This section briefly describes the network protocols for media streaming over the Internet. In addition, we highlight some of the current popular specifications and standards for video streaming, including 3GPP and ISMA.
This section briefly highlights the network protocols for video streaming over the Internet. First, we review the important Internet protocols of IP, TCP, and UDP. This is followed by the media delivery and control protocols.
The Internet was developed to connect a heterogeneous mix of networks that employ different packet switching technologies. The Internet Protocol (IP) provides baseline best-effort network delivery for all hosts in the network: providing addressing, best-effort routing, and a global format that can be interpreted by everyone. On top of IP are the end-to-end transport protocols, where Transmission Control Protocol (TCP) and User Datagram Protocol (UDP) are the most important. TCP provides reliable byte-stream services. It guarantees delivery via retransmissions and acknowledgements. On the other hand, UDP is simply a user interface to IP, and is therefore unreliable and connectionless. Additional services provided by UDP include checksum and port-numbering for demultiplexing traffic sent to the same destination. Some of the differences between TCP and UDP that affects streaming applications are:
TCP operates on a byte stream while UDP is packet oriented.
TCP guarantees delivery via retransmissions, but because of the retransmissions its delay is unbounded. UDP does not guarantee delivery, but for those packets delivered their delay is more predictable (i.e. one-way delay) and smaller.
TCP provides flow control and congestion control. UDP provides neither. This provides more flexibility for the application to determine the appropriate flow control and congestion control procedures.
TCP requires a back-channel for the acknowledgements. UDP does not require a back-channel.
Web and data traffic are delivered with TCP/IP because guaranteed delivery is far more important than delay or delay jitter. For media streaming the uncontrollable delay of TCP is unacceptable and compressed media data is usually transmitted via UDP/IP despite control information, which is usually transmitted via TCP/IP.
The IETF has specified a number of protocols for media delivery, control, and description over the Internet.
The Real-time Transport Protocol (RTP) and Real-time Control Protocol (RTCP) are IETF protocols designed to support streaming media. RTP is designed for data transfer and RTCP for control messages. Note that these protocols do not enable real-time services, only the underlying network can do this, however they provide functionalities that support real-time services. RTP does not guarantee QoS or reliable delivery, but provides support for applications with time constraints by providing a standardized framework for common functionalities such as time stamps, sequence numbering, and payload specification. RTP enables detection of lost packets. RTCP provides feedback on quality of data delivery. It provides QoS feedback in terms of number of lost packets, inter-arrival jitter, delay, etc. RTCP specifies periodic feedback packets, where the feedback uses no more than 5 % of the total session bandwidth and where there is at least one feedback message every 5 seconds. The sender can use the feedback to adjust its operation, e.g. adapt its bit rate. The conventional approach for media streaming is to use RTP/UDP for the media data and RTCP/TCP or RTCP/UDP for the control. Often, RTCP is supplemented by another feedback mechanism that is explicitly designed to provide the desired feedback information for the specific media streaming application. Other useful functionalities facilitated by RTCP include inter-stream synchronization and round-trip time measurement.

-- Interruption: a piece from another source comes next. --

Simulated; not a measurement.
{"formula": "Gd2Zr2O7", "space_group": "P2_1/c", "property": "electric field gradients and quadrupole couplings", "method": {"name": "r²SCAN", "program": "dft", "known_error": "In our tests on 74 crystals, none a known magnet or with a U, 83 quadrupole couplings lay typically 10% from the measured ones, but small ones can be far off, and in four salts with nearly degenerate d orbitals Fe's Mössbauer splittings were mostly 1.6 to 3 times too large."}, "notes": ["The gradients are for atoms at rest. Vzz is the tensor's principal value of largest size. A coupling is the size of eQVzz/h, for the isotope's tabulated quadrupole moment Q (Stone, IAEA, INDC(NDS)-0833, 2021). A site's number counts its element's sites in the structure's order.", "Spin–orbit coupling is left out, which can move the gradients at and beside Gd. In our tests it moved some heavy elements' by next to nothing, and Bi's in Bi₂Se₃ by over half.", "The gradient at Gd1 and Gd2 is less sure than the known error says: in our tests on three metals, Gd's was 0.4 to 1.6 times the measured one.", "The gradients are those of the magnetic state, whose order, uneven filling of the orbitals or slight distortion can give a site a gradient or an asymmetry that the structure's symmetry forbids. Where it makes a site's atoms differ, the largest is given. An NQR line leaves out the hyperfine field of that order, which would split it.", "The remaining notes are on the crystal's structure and ground state.", "The gap in r²SCAN is typically 20 to 30% too narrow, by our tests.", "r²SCAN can choose the wrong magnetic order, or give one to a crystal that really has none."], "caution": "Some of these results are doubtful; see the notes after them.", "structure": {"cell": {"a": 7.233, "b": 6.78, "c": 12.784, "beta": 105.23}, "sites": [["Gd", "4e", 0.0299, 0.0926, 0.3591], ["Gd", "4e", 0.1795, 0.1379, 0.1111], ["Zr", "4e", 0.3071, 0.5889, 0.3884], ["Zr", "4e", 0.4414, 0.6083, 0.1066], ["O", "4e", 0.0655, 0.7366, 0.8287], ["O", "4e", 0.0873, 0.0853, 0.9212], ["O", "4e", 0.1812, 0.052, 0.5425], ["O", "4e", 0.2975, 0.1403, 0.2951], ["O", "4e", 0.3106, 0.596, 0.232], ["O", "4e", 0.4088, 0.5797, 0.5759], ["O", "4e", 0.453, 0.6592, 0.9394]], "relaxed_in": "r²SCAN", "starting_structure": "a calculated one from the Alexandria database"}, "values": {"sites": {"Gd1": {"Vzz_1e21_V_per_m2": -13.2, "asymmetry": 0.16, "isotope": "155Gd", "quadrupole_coupling_size_MHz": 405, "highest_NQR_line_MHz": 203}, "Gd2": {"Vzz_1e21_V_per_m2": 20.3, "asymmetry": 0.92, "isotope": "155Gd", "quadrupole_coupling_size_MHz": 623, "highest_NQR_line_MHz": 352}, "Zr1": {"Vzz_1e21_V_per_m2": 9.62, "asymmetry": 0.3, "isotope": "91Zr", "quadrupole_coupling_size_MHz": 40.9, "highest_NQR_line_MHz": 12.1}, "Zr2": {"Vzz_1e21_V_per_m2": -7.77, "asymmetry": 0.99, "isotope": "91Zr", "quadrupole_coupling_size_MHz": 33.1, "highest_NQR_line_MHz": 8.76}, "O1": {"Vzz_1e21_V_per_m2": -2.07, "asymmetry": 0.77, "Vzz_axis": "at 81° to its shortest bond (to Zr)", "isotope": "17O", "quadrupole_coupling_size_MHz": 1.28, "highest_NQR_line_MHz": 0.352}, "O2": {"Vzz_1e21_V_per_m2": 1.57, "asymmetry": 0.49, "Vzz_axis": "at 28° to its shortest bond (to Zr)", "isotope": "17O", "quadrupole_coupling_size_MHz": 0.974, "highest_NQR_line_MHz": 0.28}, "O3": {"Vzz_1e21_V_per_m2": 1.6, "asymmetry": 0.51, "Vzz_axis": "at 49° to its shortest bond (to Zr)", "isotope": "17O", "quadrupole_coupling_size_MHz": 0.991, "highest_NQR_line_MHz": 0.284}, "O4": {"Vzz_1e21_V_per_m2": 1.54, "asymmetry": 0.62, "Vzz_axis": "at 90° to its shortest bond (to Zr)", "isotope": "17O", "quadrupole_coupling_size_MHz": 0.952, "highest_NQR_line_MHz": 0.268}, "O5": {"Vzz_1e21_V_per_m2": 1.73, "asymmetry": 0.93, "Vzz_axis": "at 46° to its shortest bond (to Zr)", "isotope": "17O", "quadrupole_coupling_size_MHz": 1.07, "highest_NQR_line_MHz": 0.287}, "O6": {"Vzz_1e21_V_per_m2": 2.32, "asymmetry": 0.66, "Vzz_axis": "at 54° to its shortest bond (to Zr)", "isotope": "17O", "quadrupole_coupling_size_MHz": 1.44, "highest_NQR_line_MHz": 0.403}, "O7": {"Vzz_1e21_V_per_m2": -2.66, "asymmetry": 0.23, "Vzz_axis": "at 83° to its shortest bond (to Zr)", "isotope": "17O", "quadrupole_coupling_size_MHz": 1.65, "highest_NQR_line_MHz": 0.489}}}, "ground_state": {"method": "r²SCAN", "program": "dft", "energy_above_hull_meV_per_atom": 98, "magnetic_order": "ferrimagnetic", "kind_of_order_is_decided_in_this_method": false}, "notes_on_the_results": {"notes": ["By Löwdin's projections, O1's p orbital along the axis of Vzz holds 1.68 electrons, and the two across it 1.65 each on average; O6's p orbital along the axis of Vzz holds 1.66 electrons, and the two across it 1.69 each on average; O7's p orbital along the axis of Vzz holds 1.71 electrons, and the two across it 1.64 each on average. These counts move charge from anions to cations, so they compare only between sites with like neighbours, and to about 0.03 electron. In our tests an imbalance of under 0.2 electron followed the gradient poorly.", "Where the asymmetry is near 1, Vzz's sign and axis say little.", "The remaining notes are on the crystal's structure and ground state.", "Another structure of this formula, one from the Materials Project in space group Fd-3m, lies 79 meV per atom below the crystal.", "The magnetic order is undecided, since the lowest states are too close to rank with confidence. Its opposed Gd moments are equal, as in an antiferromagnet, and it counts as ferrimagnetic only because no symmetry relates their sites."]}, "run_times": {"this_property": ["r²SCAN single point with electric field gradients (44 atoms, 72 k-points, spin-polarised): 2.0 min on 16 vCPUs (Intel Xeon).", "r²SCAN single point (44 atoms, 72 k-points, spin-polarised): 1.7 min on 16 vCPUs (AMD EPYC).", "Together these used 59 vCPU-minutes."]}}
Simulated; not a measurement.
{"formula": "Sr(NO3)2", "space_group": "Pa-3", "property": "dielectric response", "method": {"name": "r²SCAN perturbation theory, at 0 K", "program": "dft", "known_error": "In our tests against measurements, in r²SCAN, electronic permittivities of main-group and closed-shell compounds were typically 4% too high (65 crystals), and static ones under 20 were 4% off (85, mostly measured at room temperature)."}, "notes": ["The indices and the reflectance, at normal incidence, hold well below the gap and above the vibrations, and the polarisability is by Clausius and Mossotti's relation.", "Tensors have x along a and y in the plane of a and b, and a Born tensor is that of the atom at its site's listed position, with a row for each direction of the field.", "The listed frequencies are harmonic, at Γ and transverse, with each degenerate set given once. Stability away from Γ wasn't calculated.", "The remaining notes are on the crystal's structure and ground state.", "The gap in r²SCAN is typically 20 to 30% too narrow, by our tests."], "structure": {"cell": {"a": 7.767}, "sites": [["Sr", "4a", 0, 0, 0], ["N", "8c", 0.3412, 0.3412, 0.3412], ["O", "24d", 0.0273, 0.7296, 0.7806]], "relaxed_in": "r²SCAN", "starting_structure": "a measured one from the Crystallography Open Database"}, "values": {"static_permittivity": 5.63, "electronic_permittivity": 2.47, "ionic_permittivity": 3.16, "refractive_index": 1.57, "principal_refractive_indices": [1.572, 1.572, 1.572], "birefringence": 0.0, "reflectance_below_the_gap": 0.05, "electronic_polarisability_Å3_per_formula_unit": 9.21, "static_permittivity_tensor": [[5.63, 0, 0], [0, 5.63, 0], [0, 0, 5.63]], "electronic_permittivity_tensor": [[2.47, 0, 0], [0, 2.47, 0], [0, 0, 2.47]], "born_charges_e": [{"site": "Sr", "mean": 2.48, "tensor": [[2.48, -0.26, -0.13], [-0.13, 2.48, -0.26], [-0.26, -0.13, 2.48]]}, {"site": "N", "mean": 1.94, "tensor": [[1.94, -0.75, -0.97], [-0.97, 1.94, -0.75], [-0.75, -0.97, 1.94]]}, {"site": "O", "mean": -1.06, "tensor": [[-1.34, 0.52, -0.46], [0.63, -0.96, -0.04], [-0.39, -0.11, -0.88]]}], "infrared_active_frequencies_cm-1": [62, 113, 116, 133, 162, 172, 193, 222, 742, 744, 814, 1082, 1385, 1460], "permittivity_that_each_adds": [0.14, 1.0, 0.19, 0.16, 1.37, 0.01, 0.0, 0.02, 0.0, 0.01, 0.01, 0.0, 0.25, 0.02], "other_optical_frequencies_cm-1": [69, 73, 97, 99, 113, 132, 145, 160, 163, 170, 172, 177, 181, 195, 196, 211, 741, 743, 745, 748, 814, 816, 817, 1082, 1083, 1083, 1397, 1430, 1444, 1452], "highest_polar_longitudinal_frequency_cm-1": 1480}, "measured": ["The measured static permittivity is 5.33, at 292 K, by dielectric measurement at 200 kHz (quoted by Young and Frederikse, Journal of Physical and Chemical Reference Data, 1973).", "The measured refractive index is 1.587 (Swanson and Tatge, 1953).", "A static permittivity can change greatly with temperature where a phonon is soft.", "An index that is measured with visible or near-infrared light lies above its long-wavelength limit, and the more so the nearer the light is to the gap.", "Measured: electronic permittivity 2.46.", "Measured: refractive index 1.586 (single crystal, at 589 nm).", "Measured: refractive index 1.5878 (cubic, at 589 nm).", "Measured: refractive index 1.567 (cubic, at 589 nm).", "Measured: static permittivity 5.18 (Sr(NO3)2 structure, single crystal, 298 K).", "Measured: static permittivity 5.33 (cubic, at 167 kHz)."], "ground_state": {"method": "r²SCAN", "program": "dft", "energy_above_hull_meV_per_atom": 0, "magnetic_order": "none"}, "notes_on_the_results": {"notes": ["Of the 3.16 that the ions add to the mean permittivity, 1.37 comes from the vibration at 162 cm⁻¹ (kinetic energy 51% O, 36% Sr and 13% N) and 1.00 from that at 113 cm⁻¹ (52% O, 35% Sr and 13% N). The lowest vibration that adds 0.1 or more is at 62 cm⁻¹ (50% O and 40% Sr), and adds 0.14. The polar vibrations' mean frequency, weighted by what each adds and taken over inverse squares, is 129 cm⁻¹.", "The lowest optical vibration's kinetic energy is 50% O and 40% Sr, and the highest one's 71% N and 29% O.", "The structure's symmetry forbids piezoelectricity."]}, "run_times": {"this_property": ["r²SCAN DFPT Γ-point phonons, permittivity and Born charges with their ground state (36 atoms, 3×3×3 k-mesh, 3×3×3 k-mesh for the density and further k-points of its own for the field's response): 47 s on 16 vCPUs (AMD EPYC)."]}}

Media control is provided by either of two session control protocols: Real-Time Streaming Protocol (RTSP) or Session Initiation Protocol (SIP). RTSP is commonly used in video streaming to establish a session. It also supports basic VCR functionalities such as play, pause, seek and record. SIP is commonly used in voice over IP (VoIP), and it is similar to RTSP, but in addition it can support user mobility and a number of additional functionalities.
The Session Description Protocol (SDP) provides information describing a session, for example whether it is video or audio, the specific codec, bit rate, duration, etc. SDP is a common exchange format used by RTSP for content description purposes, e.g., in 3G wireless systems. It has also been used with the Session Announcement Protocol (SAP) to announce the availability of multicast programs.
Standard-based media streaming systems, as specified by the 3rd Generation Partnership Project (3GPP) for media over 3G cellular  and the Internet Streaming Media Alliance (ISMA) for streaming over the Internet , employ the following protocols:
MPEG-4 video and audio (AMR for 3GPP), H.263
RTP for data, usually over UDP/IP
RTCP for control messages, usually over UDP/IP
Media session control
Media description and announcement
The streaming standards do not specify the storage format for the compressed media, but the MP4 file format has been widely used. One advantage of MP4 file format is the ability to include "hint tracks" that simplify various aspects of streaming by providing hints such as packetization boundaries, RTP headers and transmission times.